In The Number Ones, I’m reviewing every single #1 single in the history of the Billboard Hot 100, starting with the chart’s beginning, in 1958, and working my way up into the present.
In the early weeks of 1960, romance-induced death was apparently the cool thing in pop music. Before Mark Dinning’s “Teen Angel” hit #1, the two songs that reached the top spot both told stories of death by love’s misadventure. In Marty Robbins’ “El Paso,” the narrator died by gunshot because he couldn’t bear to not see his love again: “My love is stronger than my fear of death.” And in Johnny Preston’s “Running Bear,” both main characters drown in the river that keeps their tribes apart. But as far as pure melodrama goes, neither hit can compete with “Teen Angel,” a song absolutely blatant in its pursuit of tears.
There aren’t a whole lot of words in “Teen Angel.” Songwriter Jeannie Dinning keeps things as spare and economical as possible while laying out a scenario that’s almost absurd in its tragedy: “That fateful night, the car was stalled upon the railroad track / I pulled you out, and we were safe, but you went running back.” And later: “What was it you were looking for that took your life that night? / They said they found my high school ring clutched in your fingers tight.” Bad idea, teen angel.
Jeannie Dinning, who’d been part of the ’40s singing trio the Dinning Sisters, wrote the song for her much-younger brother Mark.
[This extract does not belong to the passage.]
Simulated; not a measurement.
{"formula": "Bi3GaS6", "space_group": "Cmc2_1", "property": "point defect", "of": {"defect": "Sn on Bi's site", "site": ["Bi", "8b", 0.1861, 0.3959, 0.0706]}, "method": {"name": "HSE06 supercell at one k-point, with the atoms held where r²SCAN+rVV10 left them after a search in PBEsol, and corrected for its size", "program": "VASP 6.6.1, with our DFT code for the band gap and the permittivities, and pydefect 0.10.1 for the correction"}, "notes": ["Only the nearest neighbours are listed, so longer bonds may be left out.", "The remaining notes are on the crystal's structure and ground state.", "Without spin–orbit coupling, the gap in r²SCAN+rVV10 of a compound of Pb, Bi or Po can be far wider than the real one, as it is in PbTe and Bi₂Te₃.", "With spin–orbit coupling a gap in r²SCAN+rVV10 is usually too narrow, so it needn't be nearer the real one than the gap without."], "caution": "Some of these results are doubtful; see the notes after them.", "values": {"host_band_gap_eV": 2.14, "stable_charges": [1, -1], "transition_levels": [{"charges": "+1/-1", "above_valence_band_eV": 1.1, "below_conduction_band_eV": 1.04}]}, "structure": {"cell": {"a": 10.984, "b": 13.597, "c": 6.538}, "sites": [["Bi", "4a", 0, 0.1019, 0], ["Bi", "8b", 0.1861, 0.3959, 0.0706], ["Ga", "4a", 0, 0.3022, 0.6146], ["S", "4a", 0, 0.2798, 0.2744], ["S", "4a", 0, 0.4553, 0.7572], ["S", "8b", 0.1608, 0.028, 0.2877], ["S", "8b", 0.1639, 0.2353, 0.7826]], "relaxed_in": "r²SCAN+rVV10", "starting_structure": "a calculated one from the Alexandria database"}, "ground_state": {"method": "r²SCAN+rVV10", "program": "our DFT code", "energy_above_hull_meV_per_atom": 34, "magnetic_order": "none"}, "notes_on_the_results": {"notes": ["Charges from +1 to −1 were calculated, in a supercell of 60 atoms whose images lie 10.9 Å apart. There, at one mean-value k-point, away from Γ, VASP relaxed ten defect structures with PBEsol, and then, with r²SCAN+rVV10, the best at each charge that the defect held. A relaxation stops, often at its first step in the second functional, once it is predicted to gain under 4 meV more in the first or 8 meV in the second, and that gain is counted. One that runs out of steps may have up to 50 meV left. The size correction (after Kumagai and Oba) uses a static permittivity of 40 to 90 by axis. Of two sites it is on the one that is lowest at a charge of −1, by 0.20 eV in PBEsol. Its other charges were started only there, and on another site its levels may differ.", "VASP then ran HSE06 on three of the defect's structures and on the perfect cell, with the atoms held. Those are the states that were stable in r²SCAN or might become so, and the hybrid hasn't tested any other charge. The valence-band top is the perfect cell's highest level, moved by r²SCAN's step from its k-point to the true top, and the gap of 2.1 eV is HSE06's by our DFT code. These values leave out spin–orbit coupling, which narrows the ground state's gap by 0.51 eV.", "As the Fermi level rises through the gap, the defect's charge goes from +1 to −1. (+1/−1) lies 1.10 eV above the valence-band top and 1.04 eV below the conduction-band bottom. It takes more than one electron at once (negative U), and there the charge 0 lies 0.19 eV higher.", "Counting from the valence-band top, the study from r²SCAN+rVV10's energies, in the same gap, has (+1/−1) at 1.11 eV.", "At a charge of −1, it has 7 S at 2.73 to 3.17 Å, where Bi had 7 S at 2.71 to 3.12 Å. At a charge of +1, it has 6 S at 2.54 to 2.72 Å, where Bi had 7 S at 2.71 to 3.12 Å (of which 1 S is now 3.66 Å away), and lies 0.3 Å off the site."], "on_the_method": {"known_error": "Twenty donors' levels were 0.13 eV from measured ones on average, but the eight deeper than 0.1 eV were 0.3 off and the worst 1.2."}}, "run_times": {"this_property": ["Our DFT code, r²SCAN single point, 2 runs (20 atoms): 16 s (24 k-points) and 53 s (90 k-points) on 4 vCPUs (AMD EPYC).", "Our DFT code, r²SCAN single point with band energies, 2 runs (20 atoms, 24 k-points): 20 s (bands at 36 k-points) and 21 s (bands at 50 k-points) on 16 vCPUs (AMD EPYC).", "Our DFT code, r²SCAN single point with band energies (20 atoms, 24 k-points, bands at 7 k-points): 23 s on 4 vCPUs (AMD EPYC).", "Our DFT code, HSE06 single point with band energies (20 atoms, 36 k-points, bands at 6 k-points): 2.6 min on 32 vCPUs (Intel Xeon).", "Our DFT code, r²SCAN single point with band energies (20 atoms, 54 k-points, bands at 4 k-points): 37 s on 4 vCPUs (Intel Xeon).", "Our DFT code, r²SCAN DFPT Γ-point phonons, permittivity and Born charges with their ground state (20 atoms, 36 k-points, further k-points of its own for the field's response): 2.5 min on 16 vCPUs (Intel Xeon).", "Our DFT code, r²SCAN DFPT Γ-point phonons with their ground state (20 atoms, 120 k-points): 8.0 min on 16 vCPUs (Intel Xeon).", "pydefect, finite-size charge corrections, 11 runs: 2 to 3 s each on 4 vCPUs, summing to 23 s.", "Its runs, timed or not, include those on the perfect crystal, and the semilocal search for the defect's structures."]}}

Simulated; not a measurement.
{"material": "amorphous Zn₇₇In₁₃W₁₀ oxide", "family": "amorphous oxide semiconductors", "design": {"base": "Zn", "second": "In", "second_percent": 13, "third": "W", "third_percent": 10, "fourth": null, "fourth_percent": 0}, "nominal_atomic_percent": {"In": 5.74, "O": 55.85, "W": 4.42, "Zn": 34.0}, "method": "The learned potential PET-MAD-S 1.6 cooled 6 melts of about 99 atoms (starting temperature 2300 to 2700 K) at 50 to 59 K/ps, with its pressure corrected to DFT's, to 45% of their starting temperature, and then to 300 K in a few ps. r²SCAN+rVV10 then relaxed each glass's atoms and volume at 0 K. Springs kept the hot anions from pairing. So fast a quench leaves more disorder than a real glass has, and the composition may really crystallise or unmix. VASP then calculated the cells in r²SCAN+rVV10 at one k-point, without spin. A cell counts as relaxed if no force is over 0.15 eV/Å. A learned potential proposes how the ions follow a strain or a field, and directions in which it slides are pinned. That can leave one cell's modulus a fifth too high. The moduli are Voigt's averages, an upper bound. Neighbours are counted within 1.32 times the cation's usual distance to its three nearest anions, and their means are over the cations. The mean bond length averages each kind of bond's median. The formation energy is from the elements' crystals and molecules, whose runs had their own cutoff and k-meshes, with no correction. The electrons' responses are plain r²SCAN's. The spectrum is of independent electrons on a finer mesh, with the empty bands raised by HSE06's shift. Tauc's line is fitted where α is 30,000 to 200,000 per cm, and no gap is given where it ends well below the cells' lowest transitions. The index is at 633 nm, from ε∞ in a finite field, with that spectrum's dispersion.", "check_against_measurements": {"summary": "Against measurements on dense films and bulk glasses of oxides and oxynitrides, this method's mean error, and its root-mean-square error in a change, were: density 1% low and 5% (45 cases); Young's modulus 18% low and 21% (29 cases); index 1% high and 3% (34 cases); dielectric constant κ 3% low and 37% (76 cases); Tauc gap 13% low and 23% (31 cases, and 1 with no value). Over amorphous materials of all sorts, they were 1% high and 2% for 50 bond lengths, and 1% high and 13% for 53 coordination numbers. No formation energy or thermal conductivity was compared.", "properties": {"density": {"bar": "met", "least_change_taken_as_resolved": "12%"}, "Young's modulus": {"bar": "missed, with an error in a change of 21% (23% among films), against a bar of 11% and 64% for predicting no change", "least_change_taken_as_resolved": "26%"}, "refractive index": {"bar": "missed, with an error in a change of 4.1% among films, against a bar of 3.5% and 19% for predicting no change", "least_change_taken_as_resolved": "7%"}, "dielectric constant κ": {"bar": "missed, with an error in a change of 37% (45% among films), against a bar of 15% and 90% for predicting no change", "least_change_taken_as_resolved": "57%"}, "mean bond length": {"bar": "missed, with an error in a change of 2.7% among films, against a bar of 2% and 22% for predicting no change", "least_change_taken_as_resolved": "4%"}, "mean coordination number": {"bar": "missed, with an error in a change of 13% (15% among films), against a bar of 10% and 69% for predicting no change", "least_change_taken_as_resolved": "17%"}}}, "density_g_per_cm3": {"mean": 6.215, "standard_error": 0.023, "cells": 6}, "youngs_modulus_gpa": {"mean": 93.4, "standard_error": 2.246, "cells": 6}, "static_dielectric_constant": {"mean": 14.833, "standard_error": 0.705, "cells": 4}, "mean_coordination": {"mean": 4.519, "standard_error": 0.025, "cells": 6}, "mean_bond_length_angstrom": {"mean": 1.999, "standard_error": 0.003, "cells": 6}, "formation_energy_ev_per_atom": {"mean": -1.715, "standard_error": 0.006, "cells": 6}, "reuss_lower_bound_on_youngs_modulus_gpa": 86.69, "neighbours": {"In": {"O": {"number": 5.618, "median_distance_angstrom": 2.15}}, "O": {"In": {"number": 0.577, "median_distance_angstrom": 2.15}, "W": {"number": 0.423, "median_distance_angstrom": 1.871}, "Zn": {"number": 2.577, "median_distance_angstrom": 1.986}}, "W": {"O": {"number": 5.385, "median_distance_angstrom": 1.871}}, "Zn": {"O": {"number": 4.223, "median_distance_angstrom": 1.986}}}, "run_times": ["melt and quench on the learned potential PET-MAD-S 1.6 (with VASP's single points, to correct its pressure), 6 runs (96 to 103 atoms): 2,171 to 6,039 s each on 16 vCPUs (AMD EPYC, Intel Xeon).", "r²SCAN+rVV10 relaxation in VASP, 6 runs (96 to 103 atoms): 1,568 to 6,016 s each on 16 vCPUs (AMD EPYC, Intel Xeon).", "r²SCAN response to a field in VASP, 4 runs (99 to 103 atoms): 3,349 to 4,138 s each on 16 vCPUs (AMD EPYC).", "r²SCAN+rVV10 force constants in VASP, 4 runs (99 to 103 atoms): 1,744 to 5,607 s each on 16 vCPUs (AMD EPYC).", "r²SCAN+rVV10 elastic constants in VASP, 6 runs (96 to 103 atoms): 2,093 to 8,076 s each on 16 vCPUs (AMD EPYC, Intel Xeon).", "HSE06 levels in VASP, 4 runs (99 to 103 atoms): 213 to 490 s each on 16 vCPUs (AMD EPYC, Intel Xeon).", "r²SCAN optical spectrum in VASP, 4 runs (99 to 103 atoms): 1,754 to 2,426 s each on 16 vCPUs (AMD EPYC)."]}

Jeannie reportedly played “Teen Angel” for Mark at a family dinner, and he recorded it the same night. But “Teen Angel” doesn’t sound rushed or crude. It’s slow and stately, with a spectral acoustic guitar and eerie harmonies that anticipate the Beach Boys.
When “Teen Angel” hit #1, Mark, at 27, was nowhere near his teenage years. And yet “Teen Angel” works mostly because Mark manages to approximate swooning teenage heartbreak. There’s a tremulous quaver in his voice, a hesitation. It’s like he has to take a minute before admitting that his life has changed forever: “I’ll never kiss [slight pause] your lips again [longer pause], they buried you todaaaaay.” It’s pure theater, and it does what pure theater is supposed to do. It gets you.